Christy Pastor, wife of a retired Marine, agrees with LaPenta’s sentiment.
“It’s scary. It’s difficult, but you have to be in the now, in the know,” she said.
The reason for the current fears of U.S. military conflict? The Pentagon is putting about 8,500 U.S.-based troops on heightened alert for potential deployment to Europe after rising fears of a possible Russian military action on Ukraine.
Pentagon press secretary John Kirby said Monday no final decisions have been made on deployments, which he said would happen only if the NATO alliance decides to activate a rapid response force “or if other situations develop.”
Experts estimate there are close to 100,000 Russian troops near the Ukraine border. Russia is demanding that NATO make a promise that Ukraine will never be allowed to join the organization.
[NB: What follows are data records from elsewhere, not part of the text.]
DFT results

- montroydite (HgO) (Pnma), +0.75% uniaxial strain along [100]: r2SCAN+rVV10 calculated minimum direct energy gap 1.713 eV
- orthorhombic Cd2SiO4 (No. 55): HSE06 calculated minimum direct energy gap 2.623 eV
- RbAuSe (Cmcm), -1% biaxial strain in the (001) plane: HSE06 calculated minimum direct energy gap 3.001 eV
- triclinic C16H8F4I2N2O2 (No. 2): rVV10 calculated minimum direct energy gap 1.709 eV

Computed values

Q: What does HSE06 hybrid DFT give for Sc_Hf–Sr_Hf in o-hafnium oxide (space group Pca21, orthorhombic)?
A: The metastable double acceptor level (-2/-1) above Ev is 1.75 eV, the metastable double acceptor level (-2/-1) below Ec is 4.33 eV, the metastable triple acceptor level (-3/-2) above Ev is 1.48 eV and the metastable triple acceptor level (-3/-2) below Ec is 4.61 eV.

DFT results

With r²SCAN, we obtain for the Li$_{3}$YCo$_{2}$Zr$_{2}$N$_{6}$(010) surface (space group Cm) an E$_{surf}$ of 1.6 J m⁻².
Calculations on the (100) surface of AlWO4 (space group C2/m) with r²SCAN yield an E$_{surf}$ of 1.7 J m⁻².
With r²SCAN, we obtain for the V$_{3}$PdAu$_{2}$(310) surface (space group Pmmn) an E$_{surf}$ of 1.4 J m⁻².
Calculations on the Cs$_{10}$CrAs$_{14}$O$_{4}$I$_{2}$(001) surface (space group P1) (spin-paired calculation) with r2SCAN+rVV10 yield an E$_{surf}$ of 0.2 J m⁻².
With GGA-PBEsol, we obtain for the KSr$_{2}$RuNb$_{2}$O$_{9}$(010) surface (space group P2/m) an E$_{surf}$ of 1.1 J m⁻².
With r²SCAN, we obtain for the Mg$_{2}$NbN$_{3}$(11-23) surface (space group R3c) an E$_{surf}$ of 1.5 J m⁻².
With r²SCAN, we obtain for the (20-1) surface of LuYVMnC3 (space group Cm) an E$_{surf}$ of 2.1 J m⁻².
Calculations on the Rb₂Pt₃TiI₆Cl₆ (112) surface (space group P1̄, #2) with r²SCAN (remark: perhaps lowered by a distortion) yield an E$_{surf}$ of 0.1 J m⁻².
With r²SCAN, we obtain for the GeSiH$_{2}$(211) surface (space group P2$_{1}$3) (remark: may be polar) an E$_{surf}$ of 0.7 J m⁻².
Calculations on the (100) surface of Ca4Lu2Mn3Al9 (space group C2) with r²SCAN yield an E$_{surf}$ of 1.2 J m⁻².
With r²SCAN, we obtain for the LaMoN$_{3}$(100) surface (space group P4mm) an E$_{surf}$ of 1.1 J m⁻².
Calculations on the K$_{2}$TlBi$_{2}$F$_{10}$(111) surface (space group P4/m) with r²SCAN (remark: perhaps lowered by a distortion) yield an E$_{surf}$ of 0.3 J m⁻².
With r²SCAN, we obtain for the V$_{12}$Cu$_{3}$Ga$_{4}$AlN$_{4}$(11-20) surface (space group R3) an E$_{surf}$ of 2.5 J m⁻².
Calculations on the Pd$_{9}$Pb(100) surface (space group P4/mmm) with r²SCAN yield an E$_{surf}$ of 1.5 J m⁻².
With r²SCAN, we obtain for the Ba$_{2}$Fe$_{3}$RuGe$_{4}$(11-1) surface (space group C2) an E$_{surf}$ of 0.8 J m⁻².
Calculations on the TlCd$_{5}$O(OH)$_{6}$F$_{5}$(101) surface (space group Pm) with r2SCAN+rVV10 yield an E$_{surf}$ of 0.8 J m⁻².
Calculations on the MnFeAs(11-21) surface (space group P-62m) with r²SCAN yield an E$_{surf}$ of 0.9 J m⁻².
Calculations on the AgCuFe$_{2}$Te$_{4}$(112) surface (space group I-4) with r2SCAN+rVV10 (remark: may be polar) yield an E$_{surf}$ of 0.4 J m⁻².
With r²SCAN, we obtain for the (311) surface plane of trüstedtite (trinickel tetraselenide) an E$_{surf}$ of 0.7 J m⁻².
Calculations on the MnFeB(20-1) surface (space group C2/m) with r²SCAN yield an E$_{surf}$ of 2.4 J m⁻².
With r²SCAN, we obtain for the Cs$_{14}$(Te$_{3}$)(PO$_{4}$)$_{4}$(011) surface (space group P1) an E$_{surf}$ of 0.2 J m⁻².
Calculations on the (001) surface of AgHg6InSi4O4F24 (space group C2) with r²SCAN yield an E$_{surf}$ of 0.3 J m⁻².
With r²SCAN, we obtain for the Fe$_{7}$Al(11-1) surface (space group C2/m) an E$_{surf}$ of 2.5 J m⁻².
With r2SCAN+rVV10, we obtain for the Hg$_{3}$P$_{2}$I$_{2}$(01-12) surface (space group R-3m) an E$_{surf}$ of 0.3 J m⁻².
With r2SCAN+D4, we obtain for the (11-20) surface of TeS (space group P3121) an E$_{surf}$ of 0.2 J m⁻².
With r2SCAN+U, we obtain for the (301) surface of MnO (space group P42/mnm) an E$_{surf}$ of 1.0 J m⁻².
Calculations on the (001) surface of Na3AgCd2Bi2O (space group Immm) with r²SCAN yield an E$_{surf}$ of 0.4 J m⁻².
With r2SCAN+rVV10, we obtain for the (01-13) surface of ScZnPS (space group P3m1) an E$_{surf}$ of 0.8 J m⁻².
Calculations on the NbWFe$_{4}$(11-22) surface (space group P6$_{3}$mc) with GGA-PBEsol yield an E$_{surf}$ of 3.4 J m⁻².
Calculations on the (011) surface of Li3BaCuTe3 (space group Pmm2) with r2SCAN+rVV10 yield an E$_{surf}$ of 0.5 J m⁻².
With r²SCAN, we obtain for the NbMn$_{2}$(10-11) surface (space group P6$_{3}$/mmc) an E$_{surf}$ of 2.4 J m⁻².
With r2SCAN+rVV10, we obtain for the AgMn$_{2}$AlTe$_{4}$(110) surface (space group I-4) (remark: may be polar) an E$_{surf}$ of 0.5 J m⁻².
Calculated properties

When LiCaMnH8 [I-4, No. 82] is calculated with r2SCAN, the in-plane (ab) hole effective mass is 6.1 mₑ.

When Tl3Cu3Ta2S8 [C2, No. 5] is calculated with r2SCAN+rVV10, the m_h* (∥ b) is 0.97 mₑ, the m* of holes at 19° from the normal to (100) is 3.2 mₑ and the hole effective mass m_h* at 19° from [001] is 4.2 mₑ.

When Pb2Np3S8 [C2/m, No. 12] is calculated with r2SCAN+rVV10, the m* of holes at 3° from the normal to (100) is 1.4 mₑ, the m_h* (∥ b) is 4.8 mₑ and the hole effective mass m_h* at 3° from [001] is 6.9 mₑ.

We ran r2SCAN on γ-CaP2O6 [Cc] and found that its m*_h (10° off [10−1]) is 14 mₑ, its m_h* (∥ b) is 21 mₑ and its m*_h (5° off [101]) is 23 mₑ.

We ran r2SCAN+rVV10 on C15H12CrN2O2S2 [P-1, No. 2] and found that its hole effective mass at 14° from the a axis is 39 mₑ.

We ran r2SCAN on CuZrF6 [P-1] and found that its hole effective mass m_h* at 29° from the b* axis is 14 mₑ and its hole effective mass at 6° from the a axis is 28 mₑ.

When Sc2Pd2BiSb [Pm, No. 6] is calculated with r2SCAN, the m_h* (∥ b) is 0.33 mₑ, the m* of holes at 14° from the normal to (100) is 0.34 mₑ and the hole effective mass m_h* at 14° from [001] is 0.37 mₑ.

We ran r2SCAN on K2NaAg3(CN)6 [P-31m, No. 162] and found that its in-plane (ab) hole effective mass is 2.1 mₑ and its hole effective mass along the c axis is 20 mₑ.

When AgAuF6 [R-3, No. 148] is calculated with r2SCAN, the in-plane (ab) hole effective mass is 0.65 mₑ and the hole effective mass along the c axis is 0.94 mₑ.

We ran r2SCAN on Rb2ZnPu3O12 [R-3m, No. 166] and found that its in-plane (ab) hole effective mass is 11 mₑ.

When Na4Y3ScO8 [R-3m, No. 166] is calculated with r2SCAN, the in-plane (ab) hole effective mass is 2.8 mₑ and the hole effective mass along the c axis is 4.0 mₑ.

When Rb2NaAgBr4 [Imma, No. 74] is calculated with r2SCAN+rVV10, the m_h* (∥ b) is 1.0 mₑ, the hole eff. mass (a direction) is 3.6 mₑ and the hole effective mass along the c axis is 21 mₑ.

We ran r2SCAN+rVV10 on KHfH2Cl8 [P-1, No. 2] and found that its m* of holes at 5° from the normal to (100) is 5.0 mₑ, its hole effective mass m_h* at 9° from [001] is 15 mₑ and its hole effective mass m_h* at 9° from the b* axis is 35 mₑ.

When CuFeAlO4 [C2221, No. 20] is calculated with r2SCAN+U, the m_h* (∥ b) is 3.8 mₑ, the hole eff. mass (a direction) is 7.7 mₑ and the hole effective mass along the c axis is 11 mₑ.

When RbScGeBr6 [P312] is calculated with r2SCAN+rVV10, the in-plane (ab) hole effective mass is 11 mₑ and the hole effective mass along the c axis is 17 mₑ.

We ran r2SCAN+rVV10 on Ag3AlSe3 [P21/c, No. 14] and found that its m_h* (∥ b) is 0.37 mₑ, its hole effective mass at 7° from the a axis is 0.62 mₑ and its hole mass 7° off the ab-plane normal is 5.0 mₑ.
{"compound": "FeGaO3", "space_group": "R32", "system": "at 4 GPa", "method": "DFT-PBEsol", "net spin moment [μ_B/atom]": 0.0, "lab value": "FeGaO3 (orthorhombic Pc2_1n, Pna21) at ambient pressure: saturation moment per atom = 0.09 μB (ceramic, 5 K, vibrating sample magnetometry)"}
{"compound": "Pd2InBi", "space_group": "Pmn21, #31", "method": "PET-OMAD-S (machine-learned potential)", "remark": "without LO-TO splitting", "highest optical phonon frequency at Γ [cm^-1]": 178}
{"compound": "SnPt2Te6", "space_group": "P-3m1, #164", "system": "-0.8% [0001] uniaxial strain", "method": "PBE+D3(BJ)", "density of states within about 0.2 eV of the Fermi energy [states/eV per atom]": 0.446, "ΔE vs. the undeformed cell [meV/atom]": 0.226, "tension-positive uniaxial stress [GPa]": -0.439}
{"compound": "LT-TiPtGe", "system": "-1% (111) biaxial strain", "method": "DFT-HSE06", "remark": "doubtful: it includes the strain energy of another functional's geometry", "ΔE vs. the undeformed cell [meV/atom]": 4.808}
First-principles data

crystal  symmetry  case  method  remark  top zone-centre optical mode [cm^-1]
Mg2Si2Y  #123  under biaxial strain of +1.6% in the (001) plane  DFT-PBEsol  without LO-TO splitting  479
crystal & space group & method & formation energy from the elements [eV/atom] \\
\hline
Cr1 N3 Ti2 & Immm & PET-OMat-S (machine-learned potential) & -1.32 \\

Computed values

At the BLYP level, K2CoTe2 [Ibam] (spins ferromagnetic) shows a DOS within ~0.4 eV of EF of 0.788 states/eV per atom, a spin polarization near the Fermi level of -61.10 % and a largest on-site spin moment of 2.072 μB.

La4Mg5Co2 [P2/m] by r2SCAN meta-GGA => shortest La–Co bond length 2.65 angstrom, shortest Mg–Co bond length 3.03 angstrom, shortest Mg–Mg distance 3.05 angstrom
SrLaAuSi3 [Fmmm] by r2SCAN meta-GGA => average interband ε₂ between 800 and 2500 nm 16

Dr. Armin Krishnan, East Carolina University political science professor and foreign policy expert, says he feels war is unlikely due to several European countries in NATO having a dependence on Russian resources.
“In particular Germany has become heavily dependent on Russian gas and if there was a war obviously they would be cut off. Europe would also suffer more from the economic repercussions of a war with Russia,” Krishnan said.
“Russia,” he continued, “has given the vast clear red line so they will not tolerate the NATO membership of Ukraine and they will not tolerate the presence of foreign troops in Ukraine. So as long as that doesn’t happen, the Russians will not invade.”